My third hypothesis, which I believe provides the biggest piece to the puzzle, is rooted in the unpopular but [frequently] true belief that [most] straight guys aren’t exactly brimming over with respect for members of the opposite sex. One can perhaps temper this strain of misogyny by considering the impact of the fundamental Otherness of the lady to the gentleman. For a man, women are radically different creatures, in whom he rarely sees anything of himself. Because the woman is so Other, she is easily objectified. Selecting a woman, therefore, employs the same mental processes as selecting any other Other from others of that same other (for example, and with apologies to the ladies in the audience, a tomato at the farmer’s market.)

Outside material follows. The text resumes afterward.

Simulation summary

formula & space group & case & functional & remark & ¹³C Fermi contact term a [MHz] & dipolar part of the ¹³C hyperfine interaction, (A∥ − A$_{iso}$)/2 [MHz] & spin-up minus spin-down electron count in the atom's Voronoi cell [electrons] \\
\hline
3C-SiC & F-43m & O on C's site next to a vacancy of Si, 3C polytype, charge +1, spin 3/2, about C3v symmetry, nucleus: C with 3 Si at 1.84 to 1.85 Å, with the most spin, mean of 3 alike & DD-PBE0 on HSE06 geometries & a state with opposed spins is lower; not HSE06's ground state & 32.3 & 21.1 & 0.752 \\
carbon & No. 227 & fluorine on a lattice site, charge 0, spin 3/2, about C3v symmetry, nucleus: C with 3 C at 1.47 to 1.48 Å, with the most spin, mean of 3 alike & DD-PBE0 on HSE06 geometries & a state with opposed spins is lower; not HSE06's ground state & 50.3 & 27.6 & 0.692 \\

The exact opposite applies to the gay human male: that to which he is attracted, and with which he contemplates kanoodling, is anything but Other: “homo-“ (as a prefix, that is) means “same.” While some objectification of potential co-kanoodlers is inescapable, equally inescapable is the fact that you will see some of yourself in that object. (Whence homosexuality’s auto-erotic trap, which is a topic for another time.) I think we can accept the feminist criticism that the 1 to 10 scale is demeaning to women (even if all men do it), and find in that criticism the reason why gay men don’t do it. If I say the guy coming towards me on the street is a 7, I am also opening myself to being rated on the same scale. And not only by the 7 who just passed me. The auto-erotic trap I just mentioned means that, even when looking for a sexual object, the gay male is holding a mirror up to himself. If that guy who just got into his car is a 7, what does that make me?

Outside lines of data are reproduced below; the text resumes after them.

Computed values

Crystal & System & Functional & Remark & Segregation energy from an interstitial site in bulk RhAl (negative if bound) (most stable site) [eV] \\
\hline
nitrogen atom occupying an interstitial hole at the Σ3 (112)[1$\bar{1}$0] symmetric tilt CSL boundary in CsCl-structure RhAl & one solute atom per 0.87 nm² & RPBE & not checked against measurements & -1.83 \\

Formula  Space group  System  Theory  Remark  Defect formation energy [eV]
LiPdGa2  Fm-3m  neutral vacancy on the Pd sublattice (V_Pd), supercell size: 32 atoms, reference: pure elements  PBE  doubtful: it includes the strain energy of another functional's geometry  2.1
SnCSi6  P-42m  neutral Cu interstitial defect (Cu_i), supercell size: 32 atoms, reference: pure elements  PET-OMat-S (machine-learned potential)  -  0.5
pyrargyrite (silver orthothioantimonite)  R3c  neutral vacancy on the Sb sublattice (V_Sb), supercell size: 28 atoms, reference: pure elements  r2SCAN  doubtful: it includes the strain energy of another functional's geometry  3.5
Co3NiSi8  Cmmm  neutral Co vacancy (site 1 of 2), 24-atom cell, from the pure elements  PBEsol  -  3.0
PtPdGe2  Pmn2_1  neutral vacancy on the Pt sublattice (V_Pt), supercell size: 32 atoms, reference: pure elements  PBE  -  1.5
red copper oxide  Pn-3m  neutral interstitial O (O_i), 24-atom cell, Cu-rich growth conditions  PBE  -  1.4
Ga3SbAs2  P3m1  neutral Ga interstitial, 24-atom cell, from the pure elements  r2SCAN  doubtful: it includes the strain energy of another functional's geometry  2.1
L12 CuPt3  -  neutral antisite Cu on the Pt sublattice (Cu_Pt), 32-atom cell, Pt-rich growth conditions  SevenNet-0 (machine-learned potential)  -  0.3
Al2CS  R-3m  neutral vacancy on the C sublattice (V_C), supercell size: 28 atoms, reference: pure elements  PBEsol  -  1.9
ordered Al0.75Ga0.25N  Pm-3m  neutral vacancy on the N sublattice (V_N) (next to 6 Al), supercell size: 32 atoms, reference: pure elements  LDA  doubtful: it includes the strain energy of another functional's geometry  6.2
GaAlPN  Pmm2  neutral interstitial Al (Al_i), supercell size: 32 atoms, reference: pure elements  RPBE  doubtful: it includes the strain energy of another functional's geometry  2.6
Ga4AlAs2Sb3  R3m  neutral vacancy on the Sb sublattice (V_Sb) (next to 1 Al and 3 Ga), supercell size: 30 atoms, reference: pure elements  optB88-vdW  doubtful: it includes the strain energy of another functional's geometry  2.0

Computed values

delta-LiV2O5 (Cmcm) was studied in PBE0, where its formation energy from the elements equals -2.50 eV per atom.
Within r²SCAN, NaCaPt6Ag2B2 (No. 191) is found to have a formation energy from the elements of -0.55 eV per atom.
Within HSE06, NaTlSr3O4 (R-3m) is found to have a calculated lowest direct bandgap of 2.92 eV and a calculated fundamental gap including spin–orbit effects of 2.75 eV.
Ba2Fe2GeO7 (No. 4) was studied in r2SCAN+U, where its bulk modulus B equals 83 GPa.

This isn’t to say that straight men don’t imagine how they themselves might be rated from 1 to 10, but that presumptive rating is always made through a presumptive woman’s eyes…and what do chicks know? They’re probably looking at my car and my watch as much as at my face. When the 7 pulling away from the curb is a dude, he can rate me using exactly the same – and by definition valid – parameters I just used to classify him. Continuing with our assumption that being rated is demeaning, calling that guy who forgot to take the parking ticket off his windshield a 7 is actually demeaning myself.
A straight guy rating a woman puts the straight guy in a position of power (or, at least, in an imagined position of power.) A gay guy rating a man in such a manner puts himself into a position of vulnerability. In those terms, the use of a pass/fail rating system exposes the fragile male ego to far less risk.

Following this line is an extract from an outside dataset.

Calculated properties

When the Pd_V defect in orthorhombic TaVO5 in Pnma, orthorhombic (1/4 substitution) is calculated with MS-B86bl (remark: doubtful: it includes the strain energy of another functional's geometry), the substitution energy is 10.67 eV. We ran hybrid DFT (HSE06) on Ag substituting for Pd (13-fold site) in Pd6Sn2Te in P-62m (1 in 18) (remark: doubtful: it includes the strain energy of another functional's geometry) and found that its substitution energy is 1.13 eV. When the Cu_Ti defect in NiAs-type TiSe (1/18 substitution) is calculated with DFT (r2SCAN), the substitution energy is 1.81 eV. We ran DFT-PBEsol on the Cu_Ni defect (14-fold site) in tetragonal ScNi5Al4 in P4/mmm, tetragonal (1/20 substitution) and found that its substitution energy is 0.83 eV. When Ag substituting for In in InTe in Fm-3m (1 in 16) is calculated with DFT (LDA) (remark: doubtful: it includes the strain energy of another functional's geometry), the substitution energy is 0.63 eV. When the I_S defect (site 2 of 2) in 4H-ZnS (1/16 substitution) is calculated with r2SCAN+rVV10 (remark: doubtful: it includes the strain energy of another functional's geometry), the substitution energy is 2.92 eV. We ran PET-MAD-S 1.6+D3(BJ) (machine-learned potential) on the Br_Te defect in trigonal ordered WS0.25Se1.5Te0.25 in P3m1, trigonal (1/4 substitution) and found that its substitution energy is -0.14 eV. We ran DFT-PBEsol on the Au_Zn defect in stannite-type Cu2ZnSiTe4 (1/4 substitution) and found that its substitution energy is 0.70 eV.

I will confess that, mostly in order to see how the other 90% lives, I am attempting to adapt my pass/fail standards to the numerical ones of my straight buddies. Think of it as an antidote to those uncomfortable years when I was unable to assess cheerleaders – and as an attempt at improving communication across the gay/straight gulf. If a gentleman should walk by, and a straight friend, making an enlightened effort to understand what makes the gay (possibly metaphoric) brain tick looks inquiringly at me, I will be giving him a far more satisfying answer when I say “7” than if I say “he’ll do.” (I must also admit that I am currently awash in a world of 7s: it seems the safest number to answer.) What is for them an instantaneous response still doesn’t come easily to me.
I’m not too sure it comes naturally, either.